TASK DETAILS:
According to the text on flue gas flow measurement, on what kind of measurement does the efficient operation of today's power plant largely depend?
[GIVEN TEXT]
The efficient operation of today’s power plant depends largely upon accurate & repeatable measurement of primary and secondary airflow to coal mills, flue gas recirculation flow, overfire air flow, airflow to individual burners, etc.
Flue gas or Stack gas emission flow rate measurement is nowadays important for quantifying emission (CEMS) for environmental reporting for Govt. Authorities for pollution control. Flue gas flow measurement are gases emitted due to the combustion process due to heating of fuel (liquid or solid or gaseous) & Air with a stoichiometric ratio in:
- Boiler Heating
- Process furnaces
Flue gas production due to combustion mainly consists of
- Nitrogen (N2)
- Carbon monoxide (CO)
- Carbon dioxide (CO2)
- Traces of Sulphur dioxide (SO2),
- Nitrogen oxides (NO, NO2)
- Particulate matters (SPM)
[/GIVEN TEXT]
[EXCERPTED DATA]
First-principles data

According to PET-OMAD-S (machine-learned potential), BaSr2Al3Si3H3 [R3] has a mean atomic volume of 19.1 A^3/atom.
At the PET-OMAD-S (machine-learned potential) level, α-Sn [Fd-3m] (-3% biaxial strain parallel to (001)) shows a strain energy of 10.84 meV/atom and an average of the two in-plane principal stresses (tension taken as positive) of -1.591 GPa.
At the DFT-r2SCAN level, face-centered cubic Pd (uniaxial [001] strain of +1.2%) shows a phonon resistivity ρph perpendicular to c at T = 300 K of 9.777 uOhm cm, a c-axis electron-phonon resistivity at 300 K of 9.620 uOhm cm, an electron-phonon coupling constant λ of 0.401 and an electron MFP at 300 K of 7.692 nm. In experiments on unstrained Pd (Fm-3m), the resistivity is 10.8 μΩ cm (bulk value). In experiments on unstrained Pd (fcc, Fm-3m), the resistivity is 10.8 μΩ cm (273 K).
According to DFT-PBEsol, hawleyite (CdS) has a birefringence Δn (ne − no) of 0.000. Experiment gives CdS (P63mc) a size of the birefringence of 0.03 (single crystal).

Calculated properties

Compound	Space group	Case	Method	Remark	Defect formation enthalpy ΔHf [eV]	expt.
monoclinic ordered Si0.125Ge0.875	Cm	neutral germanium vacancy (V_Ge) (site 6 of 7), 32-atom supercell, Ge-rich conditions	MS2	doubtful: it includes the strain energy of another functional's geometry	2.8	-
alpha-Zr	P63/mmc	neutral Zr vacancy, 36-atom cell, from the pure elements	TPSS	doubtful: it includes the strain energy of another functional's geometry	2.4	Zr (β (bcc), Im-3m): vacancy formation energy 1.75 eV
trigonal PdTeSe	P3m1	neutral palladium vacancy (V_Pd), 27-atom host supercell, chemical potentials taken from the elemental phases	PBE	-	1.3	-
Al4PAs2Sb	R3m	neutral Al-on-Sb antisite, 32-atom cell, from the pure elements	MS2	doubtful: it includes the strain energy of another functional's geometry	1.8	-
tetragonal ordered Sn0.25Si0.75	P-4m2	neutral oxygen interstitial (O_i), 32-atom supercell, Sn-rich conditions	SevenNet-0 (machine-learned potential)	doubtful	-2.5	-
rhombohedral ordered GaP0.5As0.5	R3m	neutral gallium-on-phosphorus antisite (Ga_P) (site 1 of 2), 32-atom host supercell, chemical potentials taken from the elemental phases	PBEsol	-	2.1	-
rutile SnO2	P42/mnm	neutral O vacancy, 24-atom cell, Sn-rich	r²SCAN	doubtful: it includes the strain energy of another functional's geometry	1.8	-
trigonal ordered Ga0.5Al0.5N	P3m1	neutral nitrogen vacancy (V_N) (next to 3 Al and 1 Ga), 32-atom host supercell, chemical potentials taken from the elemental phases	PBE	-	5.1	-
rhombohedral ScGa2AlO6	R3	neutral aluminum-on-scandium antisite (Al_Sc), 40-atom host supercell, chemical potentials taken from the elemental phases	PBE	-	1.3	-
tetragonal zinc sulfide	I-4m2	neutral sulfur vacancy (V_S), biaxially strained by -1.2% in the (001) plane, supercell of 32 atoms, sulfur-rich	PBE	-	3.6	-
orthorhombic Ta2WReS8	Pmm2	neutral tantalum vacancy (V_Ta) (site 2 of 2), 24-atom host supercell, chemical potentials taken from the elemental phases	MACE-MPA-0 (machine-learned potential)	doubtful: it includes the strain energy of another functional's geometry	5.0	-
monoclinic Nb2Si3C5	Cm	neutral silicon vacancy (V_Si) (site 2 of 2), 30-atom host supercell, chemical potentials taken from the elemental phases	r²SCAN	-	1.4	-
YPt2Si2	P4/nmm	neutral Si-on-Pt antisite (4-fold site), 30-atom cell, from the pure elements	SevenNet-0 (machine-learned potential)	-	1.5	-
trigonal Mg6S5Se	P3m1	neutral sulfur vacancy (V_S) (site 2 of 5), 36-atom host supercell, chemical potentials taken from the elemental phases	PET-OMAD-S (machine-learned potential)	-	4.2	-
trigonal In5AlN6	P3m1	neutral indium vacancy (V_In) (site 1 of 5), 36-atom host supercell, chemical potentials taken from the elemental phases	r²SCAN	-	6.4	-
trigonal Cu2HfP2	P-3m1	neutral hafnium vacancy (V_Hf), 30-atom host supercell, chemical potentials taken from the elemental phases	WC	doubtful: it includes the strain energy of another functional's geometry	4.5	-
[/EXCERPTED DATA]
[EXCERPTED DATA]
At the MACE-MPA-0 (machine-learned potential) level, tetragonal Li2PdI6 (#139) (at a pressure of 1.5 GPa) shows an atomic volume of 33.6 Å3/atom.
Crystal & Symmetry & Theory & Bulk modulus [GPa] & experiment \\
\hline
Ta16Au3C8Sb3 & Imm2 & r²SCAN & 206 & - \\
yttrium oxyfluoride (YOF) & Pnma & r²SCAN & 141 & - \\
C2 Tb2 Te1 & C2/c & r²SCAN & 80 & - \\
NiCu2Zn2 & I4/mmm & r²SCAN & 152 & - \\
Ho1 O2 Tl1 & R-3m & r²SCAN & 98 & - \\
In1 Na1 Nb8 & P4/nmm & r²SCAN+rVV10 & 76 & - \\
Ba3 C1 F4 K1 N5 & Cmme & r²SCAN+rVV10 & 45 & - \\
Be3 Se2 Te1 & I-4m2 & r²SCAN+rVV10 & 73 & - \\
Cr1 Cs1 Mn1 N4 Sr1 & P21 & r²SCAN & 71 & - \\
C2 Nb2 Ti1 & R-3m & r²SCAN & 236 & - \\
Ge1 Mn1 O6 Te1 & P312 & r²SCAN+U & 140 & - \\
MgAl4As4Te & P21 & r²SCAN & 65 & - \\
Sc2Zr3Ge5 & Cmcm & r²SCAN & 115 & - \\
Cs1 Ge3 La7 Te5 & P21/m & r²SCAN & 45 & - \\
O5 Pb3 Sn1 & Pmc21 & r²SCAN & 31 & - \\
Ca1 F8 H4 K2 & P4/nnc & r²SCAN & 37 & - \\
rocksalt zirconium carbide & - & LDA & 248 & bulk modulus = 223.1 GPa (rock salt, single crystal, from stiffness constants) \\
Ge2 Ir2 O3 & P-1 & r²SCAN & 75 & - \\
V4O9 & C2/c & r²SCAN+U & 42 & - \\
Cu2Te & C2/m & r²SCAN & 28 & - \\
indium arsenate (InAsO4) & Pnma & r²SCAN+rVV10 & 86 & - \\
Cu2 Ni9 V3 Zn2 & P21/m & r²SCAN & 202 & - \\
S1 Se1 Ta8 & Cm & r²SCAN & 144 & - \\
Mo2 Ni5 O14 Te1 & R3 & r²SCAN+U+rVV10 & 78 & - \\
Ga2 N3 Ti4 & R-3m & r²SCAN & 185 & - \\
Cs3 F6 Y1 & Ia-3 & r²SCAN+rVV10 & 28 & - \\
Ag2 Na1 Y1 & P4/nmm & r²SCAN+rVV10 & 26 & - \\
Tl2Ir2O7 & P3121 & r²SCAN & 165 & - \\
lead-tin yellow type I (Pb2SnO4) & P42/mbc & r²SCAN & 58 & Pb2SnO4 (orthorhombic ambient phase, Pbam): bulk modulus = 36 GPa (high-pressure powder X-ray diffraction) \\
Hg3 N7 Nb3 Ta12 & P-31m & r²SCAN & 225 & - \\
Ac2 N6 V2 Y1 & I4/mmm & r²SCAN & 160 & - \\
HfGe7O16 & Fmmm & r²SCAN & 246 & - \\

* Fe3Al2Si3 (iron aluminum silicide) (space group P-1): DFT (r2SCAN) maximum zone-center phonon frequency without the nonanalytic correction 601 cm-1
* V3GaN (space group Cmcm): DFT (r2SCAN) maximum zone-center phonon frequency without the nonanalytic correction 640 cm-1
[/EXCERPTED DATA]
[EXCERPTED DATA]
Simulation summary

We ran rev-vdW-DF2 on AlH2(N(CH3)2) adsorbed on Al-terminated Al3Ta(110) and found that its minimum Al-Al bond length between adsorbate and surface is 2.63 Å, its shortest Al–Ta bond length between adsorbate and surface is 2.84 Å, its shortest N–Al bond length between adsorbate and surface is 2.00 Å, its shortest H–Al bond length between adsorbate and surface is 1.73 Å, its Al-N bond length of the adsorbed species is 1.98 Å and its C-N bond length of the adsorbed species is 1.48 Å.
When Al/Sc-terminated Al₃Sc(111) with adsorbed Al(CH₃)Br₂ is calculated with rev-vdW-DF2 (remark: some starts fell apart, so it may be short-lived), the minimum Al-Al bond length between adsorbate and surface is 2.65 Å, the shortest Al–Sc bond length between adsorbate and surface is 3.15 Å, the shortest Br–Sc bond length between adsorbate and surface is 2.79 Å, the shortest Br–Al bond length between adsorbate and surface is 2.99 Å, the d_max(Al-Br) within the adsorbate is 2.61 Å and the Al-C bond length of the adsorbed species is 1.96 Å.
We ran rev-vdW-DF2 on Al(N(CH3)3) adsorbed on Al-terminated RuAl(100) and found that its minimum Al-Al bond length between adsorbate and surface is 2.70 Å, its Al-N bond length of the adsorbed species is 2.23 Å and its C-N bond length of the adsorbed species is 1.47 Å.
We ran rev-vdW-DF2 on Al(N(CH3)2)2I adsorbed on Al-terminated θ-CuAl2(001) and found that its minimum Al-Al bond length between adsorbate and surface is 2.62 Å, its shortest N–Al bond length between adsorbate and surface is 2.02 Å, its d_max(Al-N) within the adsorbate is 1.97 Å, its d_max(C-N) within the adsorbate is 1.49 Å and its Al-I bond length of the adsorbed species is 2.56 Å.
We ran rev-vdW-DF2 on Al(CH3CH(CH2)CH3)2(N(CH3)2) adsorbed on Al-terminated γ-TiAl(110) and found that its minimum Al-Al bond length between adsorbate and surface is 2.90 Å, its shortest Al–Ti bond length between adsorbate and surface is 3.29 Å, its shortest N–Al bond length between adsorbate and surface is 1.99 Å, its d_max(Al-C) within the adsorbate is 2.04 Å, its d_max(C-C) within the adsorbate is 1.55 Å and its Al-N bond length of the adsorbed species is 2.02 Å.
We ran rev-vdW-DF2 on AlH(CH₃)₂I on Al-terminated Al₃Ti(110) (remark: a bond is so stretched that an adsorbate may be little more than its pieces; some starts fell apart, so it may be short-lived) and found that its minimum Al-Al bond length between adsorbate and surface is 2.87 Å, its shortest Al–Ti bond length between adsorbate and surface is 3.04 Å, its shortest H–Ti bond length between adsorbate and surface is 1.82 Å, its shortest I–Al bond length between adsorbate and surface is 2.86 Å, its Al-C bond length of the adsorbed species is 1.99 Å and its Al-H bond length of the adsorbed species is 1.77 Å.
[/EXCERPTED DATA]
RESPONSE FOR THIS EXERCISE:
Accurate and repeatable measurement of primary and secondary airflow to coal mills, flue gas recirculation flow, overfire air flow, airflow to individual burners, etc.